The IFRS Sustainability Disclosure Standards mark a turning point in corporate transparency around sustainability reporting.
The standards provide a single global baseline for sustainability-related financial disclosures, and represent a new era of more harmonised sustainability-related disclosures and reporting standards worldwide.
For businesses, the shift means that sustainability performance will soon be measured, assured, and compared with the same rigour as financial results. That makes preparation critical for investor confidence and regulatory readiness.
What is the International Sustainability Standards Board (ISSB)?

In 2021, the International Sustainability Standards Board (ISSB) was developed by the International Financial Reporting Standards (IFRS) at COP26 in Glasgow. The ISSB established a consistent global baseline for decision-useful sustainability information in general-purpose financial reports, complementing the work of the International Accounting Standards Board (IASB).
Its first two standards, IFRS S1 and IFRS S2, were issued in 2023 to enhance the comparability of sustainability-related financial information for capital-market participants.
IFRS S1 – General requirements
IFRS S1 establishes general guidelines for the disclosure of sustainability-related financial information. It's useful to users of financial reports when making decisions related to an organisation’s resources and exposure to climate-related risks.
The standard requires disclosure of sustainability-related risks and opportunities that could impact an entity's cash flows, access to finance, or cost of capital in the short-, medium-, or long term. IFRS S1 sets the framework for how these disclosures should be prepared and presented, ensuring they are useful during decision-making processes.
IFRS S1 requires firms to disclose information that helps decision-makers to understand:
- Governance processes for overseeing sustainability risks and opportunities
- Strategy and how sustainability factors affect the business model and the company’s prospects
- Risk management processes to identify, assess, prioritise, and monitor issues
- Metrics and targets (including performance and progress against targets). This establishes a consistent structure across industries and reporting periods for sustainability-related financial information.
IFRS S2 – Climate-related disclosures
IFRS S2 focuses on climate-related risks and opportunities, building on TCFD architecture. Entities disclose:
- Transition and physical risks, and climate-related opportunities
- Metrics and targets, including greenhouse gas emissions (Scope 1, 2 and relevant Scope 3)
- Scenario analysis and resilience of strategy under different climate pathways
- Industry-based metrics (leveraging SASB topics where applicable). The aim is decision-useful, comparable climate information for investors and other stakeholders.
Interoperability with ESRS (CSRD)
As global regulations expand, many multinational companies must report under both the EU’s CSRD using the European Sustainability Reporting Standards (ESRS) and the ISSB’s IFRS Sustainability Disclosure Standards (S1 and S2). To prevent duplication and reduce reporting costs, the IFRS Foundation and EFRAG released interoperability guidance that maps the overlap between ESRS and IFRS S2.
For global businesses, this convergence simplifies compliance. It helps ensure that sustainability-related financial information is decision-useful across markets, supporting both regulatory obligations in the EU and investor confidence worldwide.
A global adoption snapshot

Momentum behind the IFRS Sustainability Disclosure Standards continues to build as more jurisdictions integrate them into their national reporting frameworks. Governments and regulators are recognising the ISSB’s standards as the global baseline for sustainability-related financial disclosures, promoting consistency for investors and multinational companies.

-=-=-=-=-

§ Task goal
According to the text on the IFRS Sustainability Disclosure Standards, in which year were IFRS S1 and IFRS S2 issued?

§ Dataset extract
-=-=-=-=-

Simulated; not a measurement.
{"formula": "KAmPO4", "space_group": "Pnma", "property": "relaxed structure and formation energy", "method": {"name": "r²SCAN", "program": "dft", "known_error": "On compounds of Pa to Cm in our tests, with or without rVV10, it missed over 50 measured formation enthalpies by 0.07 to 0.08 eV per atom and 147 volumes by 2.2% on average."}, "notes": ["DFT took every step of the relaxation. No distortion of lower symmetry was looked for, except any that an order of spins or orbitals brings, so the crystal may be unstable against one.", "The values with spin–orbit coupling rest on a further run, with no atom moved and the spins started along c. All the others leave it out. With Pa to Cm we haven't tested the coupling's effect on the formation energy against measurement, and it can differ much between functionals and between programs.", "The hull is built from a list of measured and predicted phases of these elements, in the same method. Most of those were relaxed by a learned potential and then loosely by DFT, which in a few left the potential's cell as it was.", "In our tests the cohesive energies of Th to Cm missed by up to 1 eV per atom.", "The density takes Am's mass number as 243.", "A label such as O1 counts that element's sites, in the structure's order.", "Our list of phases has no other structure of this formula, so none was compared.", "Nearly all the compounds of Am from which the hull is built are copies of like elements' compounds, so a missing competing phase is likelier than usual.", "A partly filled 5f shell has several states in r²SCAN, and a calculation can end in one that is up to 0.1 eV per atom above the lowest, with another gap and another ranking of the magnetic orders. In our tests against measurement, r²SCAN bound trivalent americium too weakly, by about 0.8 eV for each Am atom, and tetravalent by 0.4. So it can make americium divalent where it really isn't.", "The moments on americium are the spins alone, without the orbital moment. In trivalent americium, the usual kind, the orbital moment cancels the spin, so americium may really have no moment.", "Americium has no stable isotope, so this crystal is radioactive.", "With spin–orbit coupling a gap in r²SCAN is usually too narrow, so it needn't be nearer the real one than the gap without.", "r²SCAN can choose the wrong magnetic order, or give one to a crystal that really has none."], "values": {"formation_energy_eV_per_atom": -2.736, "energy_above_hull_meV_per_atom": 31, "cohesive_energy_eV_per_atom": 5.29, "band_gap_eV": 1.11, "gap_is_direct": true, "least_direct_gap_eV": 1.11, "density_g_per_cm3": 6.28, "volume_Å3_per_atom": 14.24, "magnetic_order": "antiferromagnetic", "kind_of_order_is_decided_in_this_method": true, "net_moment_μB_per_formula_unit": 0.0, "formation_energy_with_spin_orbit_eV_per_atom": -2.701, "band_gap_with_spin_orbit_eV": 0.49, "dimensions_of_bonding": 3, "is_polar": false, "nearest_neighbours_Å": {"P–O": 1.54, "Am–O": 2.58, "K–O": 2.67}, "neighbours": {"K": "10 O at 2.67 to 3.07 Å [1 more O at 3.45 Å]", "Am": "9 O at 2.58 to 3.00 Å", "P": "4 O (3 at 1.54 and 1 at 1.55 Å)", "O1": "1 P at 1.54 Å, 3 Am (1 at 2.64 and 2 at 3.00 Å) and 1 K at 2.67 Å", "O2": "1 P at 1.55 Å, 2 Am at 2.60 and 2.77 Å and 3 K (2 at 2.80 and 1 at 2.95 Å)", "O3": "1 P at 1.54 Å, 2 Am at 2.58 and 2.64 Å and 3 K (1 at 2.85, 1 at 2.96 and 1 at 3.07 Å)"}, "shortest_distances_of_other_pairs_Å": {"K–P": 3.16, "Am–P": 3.19, "K–Am": 3.69, "Am–Am": 3.85, "K–K": 3.96}, "lowest_mixture_of_other_formulas": [{"formula": "K3Am(PO4)2", "space_group": "P2_1/m", "share_of_atoms": 0.667, "formation_energy_eV_per_atom": -2.701, "structure_is_by_analogy": true}, {"formula": "AmPO4", "space_group": "P2_1/c", "share_of_atoms": 0.179, "formation_energy_eV_per_atom": -2.998, "structure_is_by_analogy": true}, {"formula": "Am2O3", "space_group": "Ia-3", "share_of_atoms": 0.119, "formation_energy_eV_per_atom": -3.215}, {"formula": "AmP", "space_group": "Fm-3m", "share_of_atoms": 0.036, "formation_energy_eV_per_atom": -1.345}], "energy_above_that_mixture_meV_per_atom": 31}, "structure": {"cell": {"a": 7.38, "b": 5.551, "c": 9.733}, "sites": [["K", "4c", 0.1568, 0.25, 0.0834], ["Am", "4c", -0.0015, 0.25, 0.6931], ["P", "4c", 0.2282, 0.25, 0.415], ["O", "4c", 0.0191, 0.25, 0.4221], ["O", "4c", 0.3064, 0.25, 0.5629], ["O", "8d", 0.2077, 0.5218, 0.8383]], "relaxed_in": "r²SCAN", "before_relaxation": {"source": "a guess, made by putting other elements into another crystal's structure, with its cell estimated from like compounds, by learned potentials and a fit to DFT's volumes", "space_group": "Pnma", "cell": {"a": 7.324, "b": 5.536, "c": 9.638}, "sites": [["K", "4c", 0.1588, 0.25, 0.0821], ["Am", "4c", 0.0011, 0.25, 0.6959], ["P", "4c", 0.2255, 0.25, 0.4147], ["O", "4c", 0.0165, 0.25, 0.4251], ["O", "4c", 0.309, 0.25, 0.5624], ["O", "8d", 0.2119, 0.5214, 0.8362]]}}, "notes_on_the_results": {"notes": ["Through its 9 O, Am shares faces with 2 Am, edges with 2 Am and 3 P, and corners with 2 Am and 3 P. Through its 4 O, P shares edges with 3 Am, and corners with 3 Am. That count leaves out K.", "The formation energy is relative to bcc K, distorted double hcp Am (antiferromagnetic in r²SCAN, unlike the real metal), black P (measured enthalpies usually start from red P or else from white P, which lies higher) and O₂ molecules.", "The relaxed crystal is itself among the listed phases, one built by analogy with a form of KEuPO₄.", "The band gap is direct, at Γ. The valence bands are as high at the zone-boundary point k = (0.5, 0, 0), to within 0.01 eV. r²SCAN puts the filled 5f levels of americium too high and the empty ones too low, so the real gap may be much wider than r²SCAN's, as it was by 1.5 to 2 eV in our tests of three dioxides. Here k is in the reciprocal axes of the conventional cell."]}, "run_times": {"relaxation_and_ground_state": ["r²SCAN single point (28 atoms, 24 k-points, spin-polarised): 2.3 min on 4 vCPUs (Intel Xeon).", "r²SCAN single point, 18 runs (spin-polarised): from 19 s to 2.0 min (both of those: 56 atoms, 24 k-points, light settings) on 16 vCPUs, summing to 14 min.", "r²SCAN relaxation (28 atoms, 48 k-points, spin-polarised, 8 steps): 3.6 min on 16 vCPUs (Intel Xeon).", "r²SCAN single point with band energies, 3 runs (28 atoms, spin-polarised): from 19 s (18 k-points, bands at 12 k-points) to 57 s (96 k-points, bands at 57 k-points) on 16 vCPUs (AMD EPYC), summing to 1.9 min.", "r²SCAN+SOC single point with band energies, 2 runs (28 atoms, 18 k-points): 2.0 min (bands at 12 k-points) and 10 min (with a search for the band edges over many further k-points) on 16 vCPUs (AMD EPYC).", "Together these used 8.6 vCPU-hours."]}}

-=-=-=-=-

§ Solution to this task
2023